* _Task set_
• 1. Decide whether each statement agrees with the post on the Python 2/3 Unicode Sandwich. Reply yes or no for each, and quote the words of the post that settle it. (a) Python 3 draws no explicit line between decoded text and encoded characters. (b) In Python 2, the str type contains bytes. (c) Every library accepts only Unicode strings to its key functions.
• 2. According to the post on the Python 2/3 Unicode Sandwich, which software was being rewritten when the notes were compiled?

* _Text block_
__________

Building a Python 2/3 compatible Unicode Sandwich

Posted on March 10, 2017 in programming

So you've decided that your code needs to be compatible with both Python 2 and Python 3. Most likely, you're upgrading your Python 2 code to work in Python 3, and know that you need to do things like:

  • Replace all calls to print with print()
  • Use absolute rather than relative imports
  • Call dict.items() instead of dict.iteritems()
  • etc.

But for me, and perhaps for you as well, by far the biggest and most complicated issue in getting code to be jointly Python 2/3 compatible is maintaining the Unicode Sandwich. If you don't know what a Unicode Sandwich is, please see these slides by Ned Batchelder: Pragmatic Unicode, or How do I stop the Pain? The idea is that in the 21st century, all text inside your application should be Unicode, with conversions to and from various specific character encodings at the margins.

Implementing a Unicode Sandwich in Python 3 isn't too bad because Python 3 explicitly distinguishes between decoded Unicode text (of type str) and encoded characters (of type bytes). This means that if you do a little bit of extra work to always explicitly convert bytes (that you might get from a web service, text file, or some other source) into Unicode, and do the reverse conversion when writing outputs, then voila, problem solved.

However, in Python 2 the str type contains bytes, which are implicitly converted (decoded) to Unicode when mixing bytes and Unicode. When you have an application that deals with lots of external files, services, and resources, some of which return Unicode content and others encoded bytes, along with the string literals in your own code (which are bytes in Python 2 and Unicode in Python 3), you have a recipe for confusion.

Making a Unicode sandwich work in both Python 2 and 3 requires systematically going through your code and enforcing the bytes/Unicode conversions at all the appropriate places, using code that works for both versions. The trick is that every data source and library is a little bit different--some accept only bytes to their key functions, others only Unicode strings, so the way of doing the appropriate conversions takes a little figuring. What follows are some notes I compiled when rewriting our INDRA software (which deals with natural language text and several different types of databases) to support Unicode in a Python 2/3 compatible way. Hopefully these notes will point you in the right direction if you are trying to do something similar.

__________

* _Supplied material_

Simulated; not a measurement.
{"formula": "NbOI2Cl", "space_group": "C2", "property": "effective masses", "method": {"name": "r²SCAN+rVV10 without spin–orbit coupling or phonons, as the bare bands' conductivity masses, averaged over each edge's carriers at 300 K", "program": "The DFT code and BoltzTraP2 26.3.1"}, "notes": ["A carrier's mass is the harmonic mean over directions.", "The distance to the next band is the least at one k-point, among the states within 0.1 eV of the edge.", "Spin–orbit coupling on its heavy atoms can change the masses markedly.", "Coordinates of k are in the reciprocal axes of the conventional cell.", "The remaining notes are on the crystal's structure and ground state.", "The gap of a halide in r²SCAN+rVV10 is typically 25 to 35% too narrow, by our tests.", "With spin–orbit coupling a gap in r²SCAN+rVV10 is usually too narrow, so it needn't be nearer the real one than the gap without."], "caution": "Some of these results are doubtful; see the notes after them.", "structure": {"cell": {"a": 14.323, "b": 3.888, "c": 11.782, "beta": 117.94}, "sites": [["Nb", "4c", 0.1125, 0, 0.1791], ["O", "4c", 0.1054, 0.5343, 0.1688], ["I", "4c", 0.1047, 0.0396, 0.4001], ["I", "4c", 0.1802, 0.5404, 0.7372], ["Cl", "4c", 0.0872, 0.0463, 0.9495]], "relaxed_in": "r²SCAN+rVV10", "starting_structure": "a calculated one, made by putting other elements into a structure from the Materials Project or the Crystallography Open Database and relaxing it with the learned potential PET-OMat"}, "values": {"electron_mass_mₑ": 5.1, "electron_masses_by_direction_mₑ": {"at 5° from c": 2.6, "along b": 7.0, "at 5° from the normal to the bc plane": 15}, "electron_density_of_states_mass_mₑ": 8.5, "effective_density_of_conduction_states_at_300_K_per_cm3": 6.2e+20, "conduction_bottom_at": "near k = (0.87, 0.07, 0.02)", "distance_to_the_next_conduction_band_eV": 0.05, "hole_mass_mₑ": 2.5, "hole_masses_by_direction_mₑ": {"along b": 1.1, "at 13° from the normal to the ab plane": 5.3, "at 13° from a": 17}, "hole_density_of_states_mass_mₑ": 3.7, "effective_density_of_valence_states_at_300_K_per_cm3": 1.8e+20, "valence_top_at": "Γ", "distance_to_the_next_valence_band_eV": 0.05}, "ground_state": {"method": "r²SCAN+rVV10", "program": "dft", "energy_above_hull_meV_per_atom": 2, "magnetic_order": "none"}, "notes_on_the_results": {"on_the_method": {"known_error": "We have no test on bands as narrow as its electrons', whose masses depend strongly on the functional, and whose real carriers often hop as small polarons, while in our tests the holes' masses of nine semiconductors were 13% off HSE06's."}}, "run_times": {"this_property": ["r²SCAN+rVV10 single point with band energies, 5 runs (10 atoms, 36 k-points): from 9 s (bands at 64 k-points) to 27 s (bands at 320 k-points) on 16 vCPUs, summing to 97 s.", "r²SCAN+rVV10 single point with band energies (10 atoms, 36 k-points, bands at 2 k-points): 16 s on 4 vCPUs (Intel Xeon).", "BoltzTraP2, band interpolation and Boltzmann transport (10 atoms, 7 bands, 571 irreducible k-points): 6 s on 4 vCPUs (AMD EPYC).", "Together these used 27 vCPU-minutes."]}}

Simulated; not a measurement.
{"reaction": "B(NMe2)(OH)2 → B(NMe2)(OH) + OH", "what": "Loss of OH from (dimethylamino)dihydroxyborane as a radical, in the gas", "ligands": {"NMe2": "dimethylamido", "OH": "hydroxo"}, "about": "Each species is calculated as one uncharged molecule in vacuum, in its lowest form found, whatever its form in a real solid, liquid or vapour. Molecules are chosen to fill series, and some have never been made.", "series": ["Loss of OH from M(NMe2)(OH)2 as a radical, in the gas", "Loss of X from B(NMe2)X2 as a radical, in the gas", "Loss of OH from B(OH)2Z as a radical, in the gas", "Loss of OH from B(OH)ₙ(NMe2)₃₋ₙ as a radical, in the gas"], "method": {"program": "The DFT code, in Gaussian basis sets, with all electrons and scalar relativity (X2C).", "structures": "Shapes, conformers and spins were searched with the learned potential OrbMol-v2. The lowest few of each spin were then relaxed in PBE0-D3(BJ), which also gave the harmonic vibrations. That used x2c-TZVPPall on C and H, and the energies' basis on other atoms.", "energies": "Single points on those structures, each with a search for lower electronic states, in x2c-TZVPPall (quadruple zeta from K on) with added diffuse functions, and with no counterpoise correction. Open shells are unrestricted, and so is a singlet where that lowers it. Each species has the spin that is lowest in ωB97M-V, which is the main method. ωB97M(2) is a double hybrid.", "CCSD(T)": "On restricted Hartree–Fock orbitals, in x2c-TZVPPall, plus MP2's change on going to x2c-QZVPPall with added diffuse functions. Hf to Hg instead have cc-pwCVTZ-PP and cc-pwCVQZ-PP, with core potentials. The valence is correlated, with any shells just under it, and the rest is frozen. It isn't extrapolated to a complete basis.", "thermal_terms": "An ideal gas at 1 bar, of rigid rotors with PBE0-D3(BJ)'s unscaled harmonic vibrations. The entropy of modes under about 100 cm⁻¹ is damped by Grimme's formula. Only one conformer counts, so entropies and free energies of floppy molecules are rough. All the methods share these terms, and the spin–orbit shift.", "charges_and_bond_orders": "Intrinsic charges and spin populations come from the DFT code's own form of intrinsic atomic orbitals, and bond orders are Wiberg–Mayer indices in similar orbitals.", "spin_orbit_coupling": "Only degenerate radicals' first-order lowering is counted, from their PBE0 orbitals, or for a free atom from the DFT code's built-in PBE atom."}, "check_against_measurements": "This reaction counts as unchecked, as the check had too few cases like it. On 36 measured main-group bond enthalpies (nearly all to H, halogens or alkyls, and none of them to Ga or In), ωB97M-V is off by a mean of 10 kJ/mol (3.1%), and passes the marks that were set beforehand.", "check_of_the_search": "Of 139 random reactions that were searched again, with 2.5 times the effort and other random starts, 0 of 263 species and 2 of 32 saddles came out over 4 kJ/mol lower. The largest fall in a barrier was 41 kJ/mol (13%). The reaction enthalpies moved by a mean of 0.1 kJ/mol (0.04%). That leaves out 1 whose repeat hadn't ended.", "products_less_reactants": {"enthalpy_at_298_K_kJ_per_mol": {"ωB97M-V": 602.4, "PBE0-D3(BJ)": 578.7, "r²SCAN-D4": 571.0, "ωB97M(2)": 598.5, "CCSD(T)": 595.5}, "agreement": "The 5 values agree on its sign. They span 31 kJ/mol, or 5% of ωB97M-V's.", "its_parts_kJ_per_mol": {"ωB97M-V electronic energy": 618.5, "spin–orbit shift": -0.8, "PBE0-D3(BJ) zero-point energy": -21.3, "heating to 298 K": 5.9}, "PBE0-D3(BJ)_entropy_at_298_K_J_per_mol_K": 161, "ωB97M-V_Gibbs_energy_at_1_bar_kJ_per_mol": {"298 K": 554, "500 K": 520, "700 K": 486}, "D3(BJ)_dispersion's_part_of_PBE0's_value_kJ_per_mol": 3.6}, "the_broken_bond_in_PBE0-D3(BJ)": {"ligand": "OH", "distances_Å": {"B–O": 1.38}, "bond_order": 1.06, "relaxed_force_constant_N_per_m": 572, "ligand's_intrinsic_charge_e": -0.25, "ligand's_Bader_charge_e": -0.81, "electronic_energy_to_part_the_unrelaxed_fragments_kJ_per_mol": 599, "their_relaxation_afterwards_kJ_per_mol": {"the rest": -4, "the ligand": -1}}, "ceilings_on_the_rate": {"method": "A rough ceiling, as no path was searched: the equilibrium constant, times the rate at which the two products would rejoin if every collision of hard spheres 5 Å across did so, and at most kT/h. A barrier to rejoining, a change of spin or the need to line up makes the real rate lower, perhaps by powers of ten. It's the forward rate alone, in the high-pressure limit, so a small molecule at a reactor's pressure can be far slower, and a surface far faster. The rates aren't checked against measurements, and an error of 10 kJ/mol changes one 8-fold at 300 °C. The methods share their entropies, whose error can be tenfold too, and isn't in the spread.", "200 °C": {"log10_of_the_rate_per_s": {"ωB97M-V": -47.9, "PBE0-D3(BJ)": -45.3, "r²SCAN-D4": -44.5, "ωB97M(2)": -47.5, "CCSD(T)": -47.2}, "spread_across_methods_in_powers_of_ten": 3.5, "in_ωB97M-V": {"set_by": "the products' parting", "ΔH_kJ_per_mol": 603, "log10_of_the_prefactor_of_exp(−ΔH/RT)_per_s": 18.7}}, "300 °C": {"log10_of_the_rate_per_s": {"ωB97M-V": -36.3, "PBE0-D3(BJ)": -34.1, "r²SCAN-D4": -33.4, "ωB97M(2)": -35.9, "CCSD(T)": -35.7}, "spread_across_methods_in_powers_of_ten": 2.9, "in_ωB97M-V": {"set_by": "the products' parting", "ΔH_kJ_per_mol": 603, "log10_of_the_prefactor_of_exp(−ΔH/RT)_per_s": 18.7}}, "400 °C": {"log10_of_the_rate_per_s": {"ωB97M-V": -28.1, "PBE0-D3(BJ)": -26.3, "r²SCAN-D4": -25.7, "ωB97M(2)": -27.8, "CCSD(T)": -27.6}, "spread_across_methods_in_powers_of_ten": 2.4, "in_ωB97M-V": {"set_by": "the products' parting", "ΔH_kJ_per_mol": 603, "log10_of_the_prefactor_of_exp(−ΔH/RT)_per_s": 18.6}}}, "species": [{"species": "B(NMe2)(OH)2", "name": "(dimethylamino)dihydroxyborane", "formula": "C2H8BNO2", "spin": "singlet", "starts_relaxed": {"by the learned potential": 32, "by DFT, until clearly higher": 2}, "in_PBE0-D3(BJ)": {"bonds_to_the_centre": [{"ligand": "NMe2", "count": 1, "distances_Å": {"B–N": 1.414}, "bond_order": 1.14, "relaxed_force_constant_N_per_m": 601, "ligand's_intrinsic_charge_e": -0.11}, {"ligand": "OH", "count": 2, "distances_Å": {"B–O": 1.376}, "bond_order": 1.06, "relaxed_force_constant_N_per_m": 590, "ligand's_intrinsic_charge_e": -0.25}], "angles_degrees": {"N–B–O": [119, 125], "O–B–O": [117]}, "centre's_charge_e": {"intrinsic": 0.61, "Bader": 2.34}, "dipole_moment_D": 1.76, "highest_filled_level_eV": -6.62, "orbital_gap_eV": 6.29, "zero_point_energy_kJ_per_mol": 308.0, "entropy_at_298_K_J_per_mol_K": 351, "strongest_harmonic_infrared_bands_[cm⁻¹,km/mol]": [[395, 147], [1018, 125], [1405, 307], [1583, 357], [3003, 147]], "atoms_Å": "B 0.000 0.000 0.000; C 1.052 1.522 -1.674; N 0.053 0.552 -1.300; C -0.849 0.224 -2.368; H 1.704 1.730 -0.829; H 0.588 2.462 -1.996; H 1.667 1.154 -2.505; H -0.314 -0.199 -3.228; H -1.597 -0.508 -2.061; H -1.390 1.111 -2.721; O 0.930 0.406 0.929; H 0.791 -0.037 1.765; O -0.928 -0.931 0.419; H -1.560 -1.195 -0.246"}}, {"species": "B(NMe2)(OH)", "name": "(dimethylamido)(hydroxo)boron", "formula": "C2H7BNO", "spin": "doublet", "⟨S²⟩_in_ωB97M-V": 0.752, "starts_relaxed": {"by the learned potential": 32, "by DFT, until clearly higher": 1}, "in_PBE0-D3(BJ)": {"bonds_to_the_centre": [{"ligand": "NMe2", "count": 1, "distances_Å": {"B–N": 1.389}, "bond_order": 1.29, "relaxed_force_constant_N_per_m": 650, "ligand's_intrinsic_charge_e": -0.05}, {"ligand": "OH", "count": 1, "distances_Å": {"B–O": 1.364}, "bond_order": 1.19, "relaxed_force_constant_N_per_m": 601, "ligand's_intrinsic_charge_e": -0.21}], "angles_degrees": {"N–B–O": [123]}, "centre's_charge_e": {"intrinsic": 0.26, "Bader": 1.57}, "centre's_intrinsic_spin_population": 0.92, "dipole_moment_D": 0.46, "highest_filled_level_eV": -5.41, "orbital_gap_eV": 4.42, "zero_point_energy_kJ_per_mol": 264.2, "entropy_at_298_K_J_per_mol_K": 329, "strongest_harmonic_infrared_bands_[cm⁻¹,km/mol]": [[1007, 120], [1274, 124], [1579, 221], [3014, 134], [3951, 154]], "atoms_Å": "B 0.000 0.000 0.000; C -1.912 -1.568 0.295; N -0.509 -1.229 0.401; C 0.319 -2.269 0.957; H -2.465 -0.733 -0.131; H -2.332 -1.799 1.280; H -2.053 -2.445 -0.344; H 0.273 -3.177 0.346; H 1.353 -1.931 1.001; H -0.006 -2.531 1.971; O -0.774 0.991 -0.527; H -0.276 1.774 -0.753"}}, {"species": "OH", "name": "hydroxyl radical", "formula": "HO", "smiles": "[OH]", "spin": "doublet", "⟨S²⟩_in_ωB97M-V": 0.753}], "run_times": ["search over shapes, conformers and spins, with the learned potential OrbMol-v2, 3 runs (2 to 14 atoms): 14 to 48 s each on 4 vCPUs (AMD EPYC, Intel Xeon).", "PBE0-D3(BJ) relaxations and vibrations, in the DFT code, 3 runs (2 to 14 atoms): 5 to 71 s each on 4 vCPUs (AMD EPYC).", "single points in four functionals, with PBE0's charges and bond orders, in the DFT code, 3 runs (2 to 14 atoms): 8 to 60 s each on 4 vCPUs (AMD EPYC).", "CCSD(T) in a triple-zeta basis, and MP2 in a quadruple-zeta one, in the DFT code (14 atoms): 57 s on 16 vCPUs (AMD EPYC).", "CCSD(T) in a triple-zeta basis, and MP2 in a quadruple-zeta one, in the DFT code (12 atoms): 150 s on 8 vCPUs (AMD EPYC).", "CCSD(T) in a triple-zeta basis, and MP2 in a quadruple-zeta one, in the DFT code (2 atoms): 3 s on 4 vCPUs (AMD EPYC).", "PBE0-D3(BJ) single points of the two unrelaxed fragments, in the DFT code (12 atoms): 6 s on 4 vCPUs (AMD EPYC)."]}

__________

* _Answers by item number_
• 1.
(a) No: "Python 3 explicitly distinguishes between decoded Unicode text (of type str) and encoded characters (of type bytes)"
(b) Yes: "in Python 2 the str type contains bytes"
(c) No: "some accept only bytes to their key functions, others only Unicode strings"

• 2. The INDRA software.